A bipartisan group of lawmakers have introduced a bill in the US House of Representatives to increase the value of the 45Q tax credit for carbon capture projects and expand eligibility.
The bill, named the Coordinated Action to Capture Harmful Emissions (CATCH) Act, eliminates the annual CO2 capture threshold industrial facilities and power plants currently have to meet to qualify for the tax credit. That could support more development of carbon capture projects, the Carbon Capture Coalition said.
Roughly 54pc of power plants and 75pc of industrial facilities do not capture enough CO2 to meet current limits to qualify for the 45Q tax credit, the Carbon Capture Coalition estimated, "and many direct air capture and carbon utilization projects deploying emerging technologies simply lack the scale to meet these requirements."

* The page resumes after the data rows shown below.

Sc2Pt2Se7 (Fd-3m)

Sc2Pt2Se7 was derived from Sc2Ni2O7 (Fd-3m; itself a constructed crystal) by replacing O by Se, then replacing Ni by Pt.

Method
Structure relaxed by r2SCAN in the program VASP. Also run on that structure: the hybrid HSE06 (VASP). Relaxed separately: PBEsol (Quantum ESPRESSO).

Computing times, on virtual CPUs of a shared Intel Xeon server
Method | k-points | One run
r2SCAN (VASP) | 5×5×5 | not given
r2SCAN (GPAW) | 5×5×5 | 71 min on 8 CPUs
PBEsol (Quantum ESPRESSO) | 5×5×5 | not given
mBEEF (VASP) | 5×5×5 | not given
HSE06 (VASP) | 3×3×3 | not given
One run is the wall time to compute the 22-atom cell from scratch, at fixed geometry with those k-points, plus any analysis of its bands, orbitals and charges, which differs between methods.

Spin-orbit coupling is left out of the properties listed below, though the crystal holds Pt.

Structure
The crystal is cubic (Fd-3m). Its primitive cell in extended XYZ format, in Å:
22
Lattice="0 6.258 6.258 6.258 0 6.258 6.258 6.258 0" pbc="T T T"
Se 0 0 0
Se 3.129 3.129 3.129
Se 12.116 9.387 9.387
Se 3.529 6.258 6.258
Se 6.258 8.987 6.258
Se 9.387 6.658 9.387
Se 6.658 9.387 9.387
Se 8.987 6.258 6.258
Se 6.258 3.529 6.258
Se 9.387 12.116 9.387
Se 6.258 6.258 8.987
Se 9.387 9.387 6.658
Se 6.258 6.258 3.529
Se 9.387 9.387 12.116
Sc 1.565 1.565 1.565
Sc 1.565 4.694 4.694
Sc 4.694 4.694 1.565
Sc 4.694 1.565 4.694
Pt 7.823 7.823 7.823
Pt 7.823 4.694 4.694
Pt 4.694 4.694 7.823
Pt 4.694 7.823 4.694

Sc has 8 Se at 2.71 to 2.96 Å; Pt has 6 Se at 2.50 Å.

Stability
At 0 K, the machine-learned potential PET-OMat-S finds no imaginary vibration at the zone centre.

Properties
Property | Method and value
Band gap (eV) | r2SCAN gives 0.00, HSE06 gives 0.17, PBEsol gives 0.00
Formation energy (eV/atom) | r2SCAN gives −0.981, PBEsol gives −0.875
Volume per atom (Å³) | r2SCAN gives 22.28, PBEsol gives 21.63

It has no band gap in r2SCAN.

The bill, introduced yesterday by representative Tim Ryan (D-Ohio), also raises the value of the credit project owners can claim to $85/metric tonne for CO2 captured and stored in saline geologic formations and $60/t for storage in oil and gas fields and for projects using CO2 to make zero-carbon fuels, chemicals and other products. The current credits are $50/t and $35/t, respectively.
"Not only will this legislation help us meet our climate targets, including our businesses in this endeavor will help support our workers in northeast Ohio and across the country," Ryan said.
Representatives Anthony Gonzalez (R-Ohio), Cheri Bustos (D-Illinois), Tim Walberg (R-Michigan), Marc Veasey (D-Texas), David McKinley (R-West Virginia), Susan Wild (D-Pennsylvania) and Kelly Armstrong (R-North Dakota) are also initial sponsors of the legislation.
The bill is among a handful of measures introduced in the House and Senate this year to try to bolster carbon capture deployment. These include a measure introduced by representative David Schweikert (R-Arizona) last month that would assign the same credit levels as the CATCH Act but lowers the threshold for qualifying for the credit rather than eliminating it. A bill introduced by senator Tina Smith (D-Minnesota) in March that would increase the credit value for direct air capture projects.
Other bills that have been introduced are aimed at easing participation in the 45Q program and extending the deadline for projects to start construction, which proponents have said is necessary to support carbon capture projects. Project operators currently must start construction by 2026 to qualify for the credit.
President Joe Biden also included a provision in his $2 trillion infrastructure proposal to modify and expand the 45Q tax credit.
The bills "form the first-ever comprehensive carbon capture, removal, and storage commercialization policy package and could grow US carbon management capacity 13-fold by the mid-2030s, according to our analysis," said Lee Beck, international director of the Carbon Capture, Clean Air Task Force.
But none of the measures introduced in the House and Senate have been voted on in committee.